Re: File identification problem.

Dave,
I agree with John that ANALYZE/DISK without /REPAIR should be done first.
However if you plan to run ANALYZE/DISK without the /REPAIR qualifier
then I would recommend using /LOCK qualifier to avoid any false alarms.

John,
>> Also, are you running a defragger on the disk in question?
>> I have seen instances where defraggers corrupted files, but
>> admittedly not for several years.
This sounds interesting.
Can you give me some more details about which (DFO, DFU ...), how
(any scenarios) defraggers can cause a directory file to get corrupted.

Regards,
Murali
Let There Be Rock - AC/DC
Honored Contributor

Re: File identification problem.

Any 3rd-party caching products in use?

Do the disks have multiple paths?

-- Rob
Trusted Contributor

Re: File identification problem.

Murali, the disk defragger that I had problems with was many years ago. It was a third party product - might have been Raxco, I'm having trouble recalling it.

I'm not even sure that it was strictly a defragger problem. It might have been errors on the disk that were made worse with the files being defragged (and obviously new disk blocks written).

We ended up with ANALYSE/DISK reporting the very nasty "multiply allocated blocks" (as in "multiple-ly") and I had to examine about 150 files to work out which of two files the blocks actually belonged to.
Honored Contributor

Re: File identification problem.


>defragger that I had problems with was many
>years ago

yes MANY years, like the mid 1980's! The last one I caught red handed was called "Rabbit7" in about 1990.

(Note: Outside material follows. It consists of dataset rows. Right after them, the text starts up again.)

O 1.964 3.269 10.117
O 7.474 9.026 10.063
O 0.123 0.752 10.249
In 7.228 2.33 10.185
O 10.36 9.592 10.184
O 4.528 11.373 10.237
In 0.601 5.045 10.335
In 3.613 13.21 10.325
O 6.627 6.444 10.416
In 6.53 10.912 10.478
In 11.362 7.654 10.63
O 9.557 6.58 10.735
O 13.012 10.883 10.715
In 11.478 1.028 10.768
O 5.288 3.305 10.757
O 8.051 4.124 10.987
O 12.197 5.764 11.245
O 8.216 12.148 11.249
In 10.234 4.524 11.435
O 2.13 12.004 11.383
O 1.448 6.738 11.481
O 3.829 8.422 11.467
O 11.573 2.918 11.593
In 8.007 7.621 11.647
O 6.809 1.033 11.832
In 6.099 4.986 11.834
In 9.602 10.722 11.884
O 3.505 0.826 12.046
In 3.635 10.404 12.049
In 2.192 2.639 12.162
O 5.847 10.24 12.347
O 0.799 4.203 12.36
O 12.36 8.415 12.356
In 13.448 10.38 12.783
In 13.245 6.447 12.921
O 9.115 8.933 12.852
O 0.773 1.361 13.039
In 5.253 1.809 12.962
O 7.254 6.37 13.138
In 2.829 7.385 13.069
O 11.224 11.026 13.122
In 2.028 13.134 13.15
In 12.85 2.965 13.202
O 4.449 5.904 13.178
O 1.816 9.538 13.198
In 7.816 13.438 13.154
In 11.596 13.18 13.291
O 6.296 3.666 13.505
O 9.821 4.464 13.54

A periodic cell (HIn72O107, charge +1), relaxed in HSE06:
180
Lattice="13.5936 0 0 0 13.5936 0 0 0 13.5936" pbc="T T T"
O 3.605 2.895 0.133
O 0.054 12.425 0.125
O 3.511 11.604 0.202
In 11.025 8.891 0.361
O 8.259 11.55 0.399
In 6.729 10.242 0.599
O 9.608 0.181 0.696
O 12.78 4.708 0.72
O 1.186 6.751 0.706
O 6.002 0.353 0.835
In 5.738 7.193 0.763
O 11.983 1.448 0.872
In 7.982 4.694 0.935
O 4.066 8.439 0.908
O 11.871 7.111 1.147
In 4.682 4.385 1.177
O 13.049 9.592 1.299
O 2.568 0.285 1.537
In 0.358 0.875 1.566
In 10.915 5.306 1.558
In 2.628 9.873 1.551
In 1.12 4.793 1.665
O 1.182 2.801 1.837
O 6.992 8.561 1.777
In 10.131 1.888 1.942
O 8.225 2.758 1.925
In 4.309 12.585 1.858
O 6.263 5.554 2.039
O 9.127 6.219 2.127
O 10.182 9.579 2.13
In 9.282 11.964 2.152
O 3.099 5.151 2.291
In 13.589 7.723 2.264
O 5.783 10.967 2.268
In 3.064 2.13 2.401
O 11.275 12.174 2.53
In 6.679 1.507 2.562
O 5.032 2.723 2.57
O 10.935 3.666 2.817
In 8.898 8.117 2.914
In 12.085 10.294 2.995
O 3.039 11.234 3.003
O 1.855 8.527 3.096
O 8.014 13.573 3.239
O 0.63 5.965 3.379
O 13.533 0.704 3.51
In 5.769 9.108 3.563
O 8.376 10.871 3.749
O 4.96 13.304 3.719
In 2.805 6.653 3.77
O 4.729 7.342 3.904
O 12.726 8.522 4.05
In 6.644 12.078 3.972
O 10.523 1.234 4.059
In 6.378 5.958 4.079
In 11.993 13.144 4.223
O 7.332 7.883 4.343
O 2.577 2.379 4.376
O 13.23 11.268 4.479
In 11.299 3.088 4.723
O 9.928 8.519 4.835
In 3.599 11.898 4.901
In 1.013 9.213 4.961
O 5.438 10.561 4.99
O 8.16 5.464 5.146
In 8.937 0.367 5.246
In 0.878 1.523 5.214
O 13.27 3.325 5.224
O 5.654 4.409 5.239
O 2.64 5.104 5.345
In 0.543 5.163 5.29
O 7.483 1.879 5.494
In 9.433 10.485 5.534
In 3.94 3.327 5.57
O 10.393 12.359 5.551
O 2.055 13.239 5.578
O 1.919 7.497 5.943
In 11.628 8.115 6.025
O 2.21 10.587 6.03
O 7.249 12.646 5.984
O 12.857 0.175 6.06
In 7.464 3.845 6.139
In 8.527 7.315 6.11
In 0.526 11.947 6.266
O 4.548 1.511 6.361
O 10.521 3.642 6.522
O 12.919 6.304 6.491
O 13.249 9.304 6.659
O 7.942 9.531 6.729
In 6.304 0.736 6.877
O 4.463 12.172 6.947
In 6.284 10.924 6.965
O 10.345 6.847 7.108
O 1.501 1.831 7.241
In 3.122 6.023 7.204
In 3.058 0.372 7.298
O 9.448 0.629 7.33
O 10.6 9.885 7.3
In 11.389 13.313 7.462
O 3.922 4.147 7.552
In 11.53 5.166 7.675
In 0.603 7.789 7.726
O 7.481 6.798 7.839
In 3.268 10.558 7.974
O 13.002 11.905 8.05
In 9.85 2.552 8.248
O 7.806 3.547 8.163
O 5.174 9.648 8.184
O 11.724 1.502 8.637
In 8.938 9.742 8.601
O 2.289 12.374 8.636
O 13.132 4.192 8.745
O 1.582 6.216 8.707
O 4.178 6.967 8.664
O 7.581 11.444 8.708
In 0.206 2.225 8.761
O 1.925 9.187 8.768
In 12.151 10.115 8.795
O 6.824 0.786 8.852
In 6.003 7.829 8.884
O 12.546 8.08 9.024
O 3.935 1.085 9.051
O 10.453 12.234 9.132
O 10.214 4.473 9.19
In 8.262 5.425 9.219
In 8.536 13.258 9.239
In 3.87 3.108 9.253
H 10.987 12.25 9.937
In 0.585 12.351 9.899
In 2.657 7.661 9.953
O 7.492 9.034 10.047
O 9.303 1.46 10.068
O 1.995 3.259 10.133
O 0.103 0.733 10.224
In 7.266 2.362 10.22
O 10.37 9.609 10.158
In 0.621 5.027 10.333
In 3.598 13.191 10.342
O 6.632 6.465 10.411
O 4.614 11.438 10.417
In 6.57 10.896 10.547
In 11.371 7.67 10.637
O 5.317 3.32 10.741
O 9.566 6.605 10.726
O 13.019 10.868 10.694
In 11.474 1.038 10.757
O 8.069 4.16 10.984
O 12.203 5.777 11.246
O 8.249 12.135 11.285
In 10.25 4.551 11.419
O 2.12 12.012 11.395
O 1.461 6.72 11.465
O 3.774 8.44 11.46
O 11.548 2.92 11.594
In 8.014 7.645 11.639
In 6.101 5.01 11.823
O 6.857 1.071 11.862
In 9.657 10.713 11.859
O 3.505 0.833 12.047
In 3.671 10.4 12.08
In 2.203 2.637 12.172
O 0.795 4.183 12.336
O 12.361 8.417 12.358
O 5.914 10.082 12.382
O 9.167 8.935 12.818
In 13.448 10.387 12.778
In 5.258 1.814 12.939
In 13.244 6.442 12.915
O 0.784 1.379 13.06
O 7.246 6.407 13.127
In 2.821 7.375 13.051
O 11.239 11.036 13.117
In 7.852 13.444 13.148
In 12.847 2.964 13.165
O 4.459 5.916 13.161
O 1.8 9.551 13.218
In 2.027 13.13 13.154
In 11.622 13.189 13.268
O 6.304 3.692 13.49
O 9.83 4.521 13.513

A periodic cell (HIn72O107, charge +1), relaxed in r2SCAN:
180
Lattice="13.5936 0 0 0 13.5936 0 0 0 13.5936" pbc="T T T"
O 9.825 4.462 0.016
In 11.507 13.136 0.094
O 3.628 2.828 0.192
In 10.713 8.956 0.239
O 3.453 11.567 0.197
O 0.105 12.5 0.27
O 9.6 0.512 0.619
In 7.132 10.161 0.594
O 12.704 4.797 0.664
O 1.169 6.762 0.702
O 8.351 11.759 0.697
In 5.677 7.224 0.782
O 5.966 0.368 0.874
O 12.059 1.503 0.948
O 3.955 8.413 0.921
In 7.956 4.743 0.987
In 4.713 4.341 1.207
O 11.83 7.305 1.154
O 13.589 9.72 1.423
O 2.559 0.272 1.533
In 2.423 9.875 1.525
In 0.374 0.724 1.583
O 1.11 2.727 1.563
In 1.071 4.757 1.551
In 10.903 5.445 1.584
O 6.985 8.496 1.838
In 4.359 12.51 1.813
In 10.109 2.096 1.911
O 8.157 2.875 2.101
O 6.235 5.557 2.066
O 9.118 6.342 2.148
O 10.29 9.691 2.182
O 5.828 10.931 2.183
O 11.398 12.341 2.208
O 3.039 5.012 2.252
In 0.02 7.702 2.27
In 2.999 2.151 2.364
In 9.336 11.939 2.494
In 6.634 1.514 2.605
O 4.969 2.746 2.727
In 12.222 10.402 2.833
O 10.973 3.805 2.856
In 8.863 8.242 2.989
O 3.01 11.201 2.984
O 1.905 8.44 3.156
O 0.582 5.888 3.325
O 7.953 13.55 3.276
O 13.52 0.762 3.548
In 5.742 9.122 3.53
In 2.85 6.581 3.64
O 8.182 10.565 3.722
O 4.921 13.286 3.712
O 4.742 7.312 3.847
In 6.597 12.019 3.938
O 10.476 1.335 4.046
O 12.777 8.559 4.011
In 6.421 5.963 4.103
In 11.921 13.228 4.141
O 2.42 2.49 4.33
O 7.303 7.876 4.434
O 13.129 11.357 4.423
O 10.103 12.258 4.711
In 11.229 3.161 4.766
O 9.93 8.522 4.878
In 3.569 11.923 4.864
In 1.065 9.154 4.978
O 5.358 10.545 5.001
In 8.9 0.403 5.229
In 0.581 5.069 5.232
O 8.216 5.429 5.182
In 0.818 1.52 5.275
O 13.203 3.29 5.348
O 5.648 4.464 5.317
O 2.676 5.157 5.277
In 3.949 3.319 5.454
In 9.352 10.483 5.526
O 7.412 1.855 5.552
O 2.001 13.254 5.568
In 11.702 7.925 5.775
O 2.151 10.606 6.021
O 7.269 12.566 5.97
O 12.686 0.088 6.088
O 1.893 7.519 6.07
In 7.452 3.833 6.198
In 8.502 7.301 6.167
In 0.451 11.958 6.201
O 4.461 1.492 6.29
O 12.908 6.233 6.408
O 10.448 3.708 6.577
O 13.108 9.27 6.654
O 7.929 9.467 6.778
In 6.185 0.623 6.852
O 4.473 12.237 6.929
In 6.254 10.902 6.976
In 3.127 6.02 7.189
O 10.386 6.984 7.164
In 3.012 0.357 7.317
O 9.563 0.538 7.282
O 1.38 1.725 7.326
O 10.444 10.622 7.37
O 3.782 4.08 7.495
In 11.502 5.225 7.731
In 0.563 7.741 7.738
In 11.461 13.285 7.728
O 7.447 6.759 7.881
In 3.225 10.523 7.931
O 5.089 9.601 8.099
O 13.091 11.848 8.101
O 7.788 3.536 8.232
In 9.853 2.568 8.271
In 8.882 9.807 8.619
In 12.12 10.026 8.574
O 1.583 6.2 8.737
O 4.169 6.938 8.678
O 2.339 12.335 8.664
O 6.829 0.769 8.799
O 11.755 1.563 8.756
O 13.103 4.268 8.778
O 1.817 9.237 8.805
O 7.528 11.465 8.759
In 0.165 2.3 8.855
In 5.975 7.846 8.93
O 3.946 1.07 9.047
O 12.536 8.023 9.028
In 3.814 3.1 9.235
In 8.549 13.254 9.243
O 10.193 4.517 9.252
In 8.22 5.434 9.309
O 10.607 12.652 9.589
In 2.642 7.691 9.944
In 0.64 12.141 9.917
O 7.462 9.034 10.041
O 10.426 9.587 10.033
O 9.24 1.538 10.063
O 1.897 3.211 10.124
In 7.196 2.358 10.196
O 0.099 0.603 10.312
In 3.694 13.134 10.344
In 0.599 5.069 10.39
O 6.595 6.477 10.464
O 4.764 11.424 10.544
In 11.321 7.641 10.619
In 11.216 0.933 10.846
O 5.245 3.317 10.752
In 6.764 10.936 10.762
O 12.838 10.895 10.798
O 9.513 6.63 10.862
O 8.03 4.139 11.048
H 0.387 0.853 11.258
O 12.179 5.759 11.269
In 10.582 11.326 11.25
O 8.458 12.149 11.344
O 3.879 8.362 11.421
O 2.141 11.973 11.377
In 10.225 4.511 11.491
O 1.392 6.787 11.467
O 11.55 2.856 11.627
In 7.923 7.719 11.715
O 6.839 0.99 11.815
In 6.071 4.998 11.865
O 3.539 0.813 12.031
In 3.815 10.312 12.148
In 2.272 2.668 12.199
O 0.872 4.219 12.429
O 12.243 8.448 12.371
O 6.008 9.988 12.499
O 0.764 1.31 12.71
In 5.288 1.76 12.947
In 13.175 6.542 12.932
In 13.474 10.34 12.85
In 2.809 7.354 13.023
O 8.808 9.046 13.045
O 1.837 9.5 13.057
In 2.072 13.117 13.13
In 7.933 13.443 13.149
In 12.892 2.949 13.201
O 4.422 5.868 13.184
O 7.203 6.374 13.176
O 11.332 10.957 13.171
O 6.31 3.638 13.517

A periodic cell (HIn72O107, charge +1), relaxed in HSE06:
180
Lattice="13.5936 0 0 0 13.5936 0 0 0 13.5936" pbc="T T T"
O 3.637 2.844 0.149
In 11.518 13.134 0.113
In 10.717 8.969 0.24
O 3.457 11.578 0.2
O 0.099 12.523 0.299
In 7.13 10.159 0.611
O 9.605 0.489 0.655
O 12.716 4.775 0.664
O 1.156 6.75 0.695
O 8.311 11.773 0.715
In 5.679 7.224 0.777
O 5.969 0.362 0.852
O 12.067 1.51 0.947
O 3.95 8.389 0.926
In 7.957 4.763 0.956
O 11.83 7.279 1.145
In 4.71 4.35 1.168
O 13.526 9.708 1.442
O 2.562 0.278 1.528
In 2.436 9.845 1.539
In 0.383 0.751 1.593
O 1.15 2.73 1.609
In 1.068 4.751 1.562
In 10.906 5.424 1.569
O 6.985 8.492 1.84
In 4.339 12.485 1.827
In 10.131 2.081 1.925
O 8.193 2.883 2.036
O 6.23 5.556 2.054
O 3.047 5.022 2.227
O 9.125 6.305 2.156
O 10.279 9.643 2.184
O 5.817 10.921 2.197
O 11.352 12.322 2.229
In 0.011 7.695 2.264
In 3.033 2.138 2.368
In 6.677 1.536 2.499
In 9.294 11.99 2.5
O 5 2.725 2.636
O 10.971 3.798 2.858
In 12.18 10.383 2.853
In 8.872 8.194 2.97
O 2.976 11.179 2.977
O 1.899 8.406 3.161
O 0.59 5.885 3.32
O 7.91 13.582 3.298
In 5.777 9.119 3.547
O 13.512 0.727 3.554
In 2.875 6.562 3.621
O 8.161 10.614 3.717
O 4.854 13.235 3.723
O 4.75 7.316 3.858
O 10.472 1.337 4.049
O 12.782 8.535 4.016
In 6.562 12.04 3.956
In 6.407 5.953 4.093
In 11.895 13.219 4.154
O 2.475 2.446 4.341
O 7.318 7.859 4.415
O 13.027 11.356 4.447
O 10.06 12.276 4.734
In 11.265 3.144 4.757
O 9.921 8.512 4.864
In 3.536 11.887 4.857
In 1.063 9.086 4.99
O 5.36 10.533 5
In 8.893 0.412 5.25
In 0.583 5.079 5.221
O 8.173 5.436 5.2
In 0.84 1.502 5.256
O 13.245 3.285 5.28
O 5.632 4.435 5.289
O 2.669 5.165 5.287
In 3.929 3.315 5.511
In 9.325 10.465 5.496
O 7.45 1.879 5.613
O 1.977 13.223 5.583
In 11.691 7.906 5.764
O 2.098 10.578 5.995
O 7.211 12.605 5.989
O 12.676 0.083 6.096
O 1.895 7.511 6.117
In 7.42 3.852 6.212
In 8.502 7.304 6.16
In 0.415 11.939 6.182
O 4.461 1.489 6.342
O 12.92 6.221 6.407
O 10.535 3.673 6.583
O 13.099 9.23 6.641
O 7.898 9.489 6.768
In 6.21 0.679 6.873
O 4.401 12.169 6.909
In 6.228 10.913 6.98
O 10.392 6.933 7.109
In 3.109 6.021 7.214
In 3.003 0.319 7.32
O 9.594 0.567 7.285
O 1.38 1.71 7.31
O 10.413 10.498 7.318
O 3.78 4.092 7.519
In 11.526 5.208 7.723
In 0.554 7.741 7.762
In 11.499 13.352 7.766
O 7.47 6.791 7.89
In 3.202 10.498 7.893
O 5.081 9.613 8.118
O 13.078 11.822 8.099
O 7.815 3.568 8.222
In 9.866 2.583 8.275
In 12.078 10.016 8.502
In 8.861 9.827 8.612
O 4.17 6.958 8.677
O 2.344 12.295 8.678
O 6.85 0.801 8.81
O 11.774 1.575 8.83
O 13.123 4.258 8.795
O 1.582 6.21 8.755
O 1.826 9.217 8.799
O 7.52 11.479 8.765
In 0.201 2.3 8.857
In 5.981 7.856 8.921
O 3.919 1.044 9.049
O 12.522 8.051 9.025
In 3.83 3.07 9.235
O 10.204 4.535 9.239
In 8.551 13.261 9.227
In 8.236 5.453 9.301
O 10.573 12.612 9.519
In 0.653 12.111 9.917
O 9.242 1.542 10.049
In 2.65 7.695 9.951
O 7.465 9.049 10.043
O 10.434 9.621 10.014
O 1.934 3.224 10.127
O 0.249 0.595 10.247
In 7.221 2.378 10.213
In 0.611 5.071 10.398
In 3.672 13.125 10.356
O 6.609 6.495 10.457
In 11.332 7.683 10.629
O 4.806 11.479 10.626
O 5.283 3.342 10.702
O 9.53 6.665 10.842
In 6.785 10.943 10.782
In 11.155 0.954 10.909
O 12.862 10.937 10.866
O 8.049 4.167 11.028
H 0.44 0.84 11.198
In 10.64 11.36 11.218
O 12.189 5.798 11.267
O 8.468 12.162 11.344
O 3.834 8.402 11.442
O 2.147 11.974 11.395
In 10.236 4.555 11.476
O 1.411 6.78 11.471
O 11.51 2.883 11.65
In 7.937 7.728 11.71
O 6.878 1.04 11.848
In 6.078 5.013 11.845
O 3.54 0.816 12.03
In 2.264 2.658 12.192
In 3.84 10.334 12.17
O 0.852 4.194 12.399
O 12.236 8.459 12.387
O 6.031 9.978 12.511
O 0.764 1.317 12.726
In 5.286 1.753 12.946
In 13.164 6.543 12.94
In 13.468 10.359 12.891
In 2.801 7.359 13.028
O 8.812 9.019 13.067
O 1.817 9.515 13.114
In 2.067 13.121 13.138
In 7.963 13.439 13.129
In 12.883 2.945 13.177
O 4.43 5.885 13.168
O 7.192 6.392 13.162
O 11.312 10.979 13.165
O 6.308 3.658 13.49
O 9.818 4.538 13.573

For the first decade or so of OpenVMS history, the digital party line was that defragmentation was unnecessary, and the company did not have a defrag product (other than image backup & restore). In one of the rare cases of OpenVMS management responding to market forces, they finally realised that regardless of technical pontificating about the features of the file system, people WANTED to defrag files, if only for the warm fuzzy feeling of everything neat and tidy.

OpenVMS introduced the "MoveFile" primitive function at the XQP level which gave a supported and reliable mechanism to correctly synchronise defragmentation as an atomic and crash proof operation. I think it was around V6, early 1990s.

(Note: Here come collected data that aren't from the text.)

Relaxed structures from a DFT study of these cases:
- bis(ethylcyclopentadienyl)ruthenium adsorbed on a full inhibitor layer of pivalic acid (bound by tBuCOOH + OH* → C5H9O2* + H2O; 2.8 per nm²) on amorphous SiO2 with 4.1 OH per nm²
- the reaction O-H* + Ru(EtCp)2 → O-Ru(EtCp)* + EtCpH (Ru(EtCp)2 = bis(ethylcyclopentadienyl)ruthenium) at a full inhibitor layer of pivalic acid (bound by tBuCOOH + OH* → C5H9O2* + H2O; 2.8 per nm²) on amorphous SiO2 with 4.1 OH per nm²
- the reaction [C5H9O2]* + Ru(EtCp)2 → EtCp* + [C5H9O2]Ru(EtCp) (Ru(EtCp)2 = bis(ethylcyclopentadienyl)ruthenium) at a full inhibitor layer of pivalic acid (bound by tBuCOOH + OH* → C5H9O2* + H2O; 2.8 per nm²) on amorphous SiO2 with 4.1 OH per nm²
- bis(ethylcyclopentadienyl)ruthenium adsorbed on a full inhibitor layer of pivalic acid (bound by tBuCOOH + OH* → C5H9O2* + H2O; 2.8 per nm²), less one molecule per cell, on amorphous SiO2 with 4.1 OH per nm²
- the reaction O-H* + Ru(EtCp)2 → O-Ru(EtCp)* + EtCpH (Ru(EtCp)2 = bis(ethylcyclopentadienyl)ruthenium) at a full inhibitor layer of pivalic acid (bound by tBuCOOH + OH* → C5H9O2* + H2O; 2.8 per nm²), less one molecule per cell, on amorphous SiO2 with 4.1 OH per nm²
- the reaction [C5H9O2]* + Ru(EtCp)2 → EtCp* + [C5H9O2]Ru(EtCp) (Ru(EtCp)2 = bis(ethylcyclopentadienyl)ruthenium) at a full inhibitor layer of pivalic acid (bound by tBuCOOH + OH* → C5H9O2* + H2O; 2.8 per nm²), less one molecule per cell, on amorphous SiO2 with 4.1 OH per nm²

They can include metastable forms and reference structures, such as a clean host or a free molecule. Learned potentials proposed many of the starting structures, and made any amorphous part.

A slab (C34H62O64RuSi29), relaxed in r2SCAN+rVV10 with the first 34 atoms held:
190
Lattice="12.0481 0 0 -0.1842 12.0409 0 0 0 32.5" pbc="T T F"
H 6.495 8.504 6
H 1.397 2.37 6.221
H 5.891 4.253 6.189
H 11.44 11.547 6.236
O 0.269 11.591 6.618
O 0.771 2.226 6.933
O 8.161 3.645 7.092
H 10.633 4.226 7.212
Si 6.606 3.958 7.436
Si 6.571 8.685 7.449
Si 0.771 0.764 7.654
O 7.192 10.182 7.744
H 2.94 4.14 7.884
Si 9.444 3.98 8.027
O 5.941 2.668 8.148
O 7.549 7.546 8.092
O 5.076 8.57 8.086
O 2.237 0.405 8.21
O 6.488 5.182 8.481
O 9.145 0.083 8.704
O 11.695 0.874 8.784
O 9.067 5.368 8.81
O 3.884 10.753 8.875
O 9.703 2.679 8.951
Si 7.654 6.183 8.968
Si 7.948 10.878 9.001
Si 3.326 0.06 9.347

As well as the digital product (known by various names, DFG, DFO, PFO...), the 3rd party products changed from rather dodgy hacks to using the proper interface, and most (though perhaps not all) defragger related disk corruption vanished overnight. Support centres no longer saw file systems with "muddy rabbit tracks" all over them.
A crucible of informative mistakes
Honored Contributor

Re: File identification problem.

OpenVMS introduced the "MoveFile" primitive function at the XQP level which gave a supported and reliable mechanism to correctly synchronise defragmentation as an atomic and crash proof operation. I think it was around V6, early 1990s.

---
It was definitely before V6; V5.5 or V5.5-2, I think, 1992ish.


-- Rob
Honored Contributor

Re: File identification problem.

John MCL, John Gillings,
Thanks for the information.
Good to know the history about the XQP's MOVEFILE primitive.

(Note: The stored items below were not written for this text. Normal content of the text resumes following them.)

Zn 1.905 7.645 7.547
O 0.172 0.272 7.699
O 7.567 5.575 7.984
O 6.309 8.369 8.363
Ga 2.618 10.476 8.443
O 5.213 2.067 8.512
In 6.537 3.704 8.452
Zn 0.604 3.912 8.724
O 10.656 5.609 8.747
O 9.366 8.433 8.719
O 7.657 0.298 8.774
O 1.457 9.07 8.835
O 2.572 4.163 8.905
O 3.47 6.903 8.862
Zn 3.281 2.371 9.22
Ga 0.234 0.933 9.426
Zn 4.596 8.374 9.468
Zn 5.702 0.565 9.623
In 6.707 6.488 9.635
O 4.162 10.269 9.565
O 2.032 0.781 9.823
O 10.677 2.598 9.811
In 7.67 9.377 9.795
O 5.331 4.916 10.035
In 10.909 8.948 10.254
Zn 8.226 1.378 10.44
O 7.348 3.151 10.408
O 10.113 10.877 10.366
In 3.283 5.523 10.451
Ga 10.263 5.939 10.483
O 8.41 6.136 10.878
O 6.031 8.017 10.862
O 4.06 2.094 11.038
O 6.872 0.005 11.094
O 0.493 7.158 11.08
Zn 5.554 3.358 11.362
O 8.904 8.888 11.469
In 3.32 10.996 11.517
Zn 8.417 4.284 11.629
O 10.416 4.565 11.716
Zn 10.771 2.635 11.769
O 1.595 9.835 11.94
O 2.292 4.608 12.075
O 3.694 6.916 12.082
Zn 2.041 7.982 12.147
Zn 9.428 10.63 12.221
O 9.082 1.612 12.273
Zn 2.754 2.682 12.414
Zn 8.276 7.412 12.533
Ga 5.145 7.968 12.57
O 4.686 9.753 12.586
Zn 6.356 10.79 12.936
O 1.019 1.848 12.999
Zn 0.58 5.457 13.056
O 5.144 4.024 13.161
O 6.521 7.05 13.422
O 3.722 0.968 13.455
O 8.183 4.115 13.559
Zn 3.494 5.144 13.594
Zn 1.046 10.883 13.682
O 6.541 1.626 13.771
Ga 8.264 2.282 13.831
O 1.389 7.142 13.764
O 9.538 6.687 13.856
O 10.2 10.002 13.875
Zn 6.483 5.101 13.969
Zn 10.74 8.143 14.283
O 7.144 9.611 14.295
O 2.97 3.232 14.414
O 10.951 4.29 14.633
Zn 4.072 10.292 14.602
Hf 4.818 2.246 14.667
O 4.507 8.24 14.736
O 2.18 9.779 14.911
Hf 1.149 2.715 14.985
O 9.287 1.537 15.159
Hf 9.283 5.274 15.297
O 3.121 5.793 15.42
Hf 2.574 7.744 15.396
Hf 8.729 10.348 15.364
Hf 6.5 7.86 15.518
O 7.271 5.914 15.599
O 0.951 0.914 15.681
O 4.781 0.707 16.023
O 5.146 3.795 16.017
O 0.633 8.003 16.119
O 8.463 8.36 16.093
O 8.215 3.793 16.232
O 7.542 0.477 16.564
O 10.212 10.03 16.647
O 1.882 3.312 16.815
Hf 1.288 10.274 16.855
O 5.402 6.566 17.019
O 5.869 9.097 17.036
Hf 3.433 4.635 17.057
O 9.823 6.029 17.09
Hf 8.76 2.091 17.179
O 2.885 8.733 17.198
Hf 6.628 4.734 17.351
Hf 10.081 8.033 17.407
Hf 5.845 0.057 17.661
O 10.296 3.512 18.029
O 1.949 0.622 18.164
Hf 4.47 7.918 18.187
O 10.156 1.05 18.292
O 7.264 2.837 18.303
O 3.018 6.186 18.309
Hf 0.945 2.279 18.482
O 4.921 4.261 18.467
O 0.336 9.345 18.614
O 7.729 5.834 18.755
O 8.78 8.639 18.909
O 7.494 0.22 19.023
O 4.653 9.885 18.976
Hf 9.624 5.098 19.139
O 5.131 1.459 19.217
O 2.352 3.747 19.221
O 0.346 6.756 19.275
Hf 9.392 10.59 19.499
O 5.671 7.424 19.828
Hf 4.24 3.203 20.023
Hf 1.909 5.632 20.03
Hf 7.702 7.607 20.229
Hf 7.231 1.949 20.258
O 8.673 3.602 20.334
Hf 1.137 8.732 20.308
O 0.623 1.995 20.499
O 2.834 7.524 20.579
Hf 4.384 10.947 20.599
O 10.969 4.629 20.729
O 8.997 1.068 20.843
O 9.052 6.372 20.905
O 2.448 10.201 21
O 10.952 10.335 20.976
O 5.95 3.394 21.072
O 3.365 1.66 21.16
O 3.608 4.894 21.195
O 8.412 9.499 21.279
O 6.178 0.53 21.454
Hf 9.991 2.713 21.538
Hf 4.75 7.365 21.657
O 4.87 9.405 21.847
Hf 1.607 0.851 21.879
O 0.148 7.892 21.908
O 6.829 7.92 22.16
O 1.507 5.838 22.284
Hf 10.324 5.843 22.371
O 5.734 5.863 22.64
Hf 6.704 9.993 22.645
O 7.915 2.551 22.681
Hf 9.919 9.963 22.705
O 1.757 2.979 22.867
Hf 6.541 4.06 22.914
O 10.805 1.127 22.953
Hf 2.948 4.472 23.067
O 10.342 3.878 23.206
O 8.38 5.55 23.429
Hf 1.618 7.636 23.438
O 3.656 7.596 23.373
O 8.334 10.913 23.543
O 4.665 3.397 23.571
O 0.794 9.572 23.656
O 9.078 8.357 23.775
O 2.337 0.706 23.885
Hf 7.247 7.132 24.097
O 5.745 0.635 24.303
O 0.079 6.621 24.374
Hf 0.53 2.439 24.492
O 6.255 8.972 24.496
Hf 7.727 1.519 24.608
O 2.605 5.702 24.664
Hf 4.026 1.816 24.842
Zn 9.171 4.218 24.845
O 7.271 3.596 24.937
O 5.757 6.196 25.204
O 9.566 1.898 25.304
Hf 4.03 7.17 25.39
O 2.093 8.257 25.371
Hf 1.745 10.322 25.412
O 2.393 3.033 25.457
Hf 10.058 7.998 25.535
O 10.989 4.098 25.693
O 3.693 0.079 25.936
O 8.317 7.146 25.944
O 0.898 1.064 26.113
O 10.704 9.78 26.09
Hf 5.656 10.238 26.077
Zn 5.997 4.458 26.197
O 7.373 0.439 26.313
O 5.056 2.723 26.29
Hf 1.274 5.554 26.264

>> might have been Raxco, I'm having trouble recalling it.
May be you are referring to PD (Perfect Disk)

>> We ended up with ANALYSE/DISK reporting the very nasty "multiply
>> allocated blocks" (as in "multiple-ly") and I had to examine about 150 files
>> to work out which of two files the blocks actually belonged to.
Ahh. Must have been a painful experience.

It would have been interesting to know if Dave had any defraggers installed in
his system. If Yes then is the Disk/File enabled for defragmentation.

Regards,
Murali
Let There Be Rock - AC/DC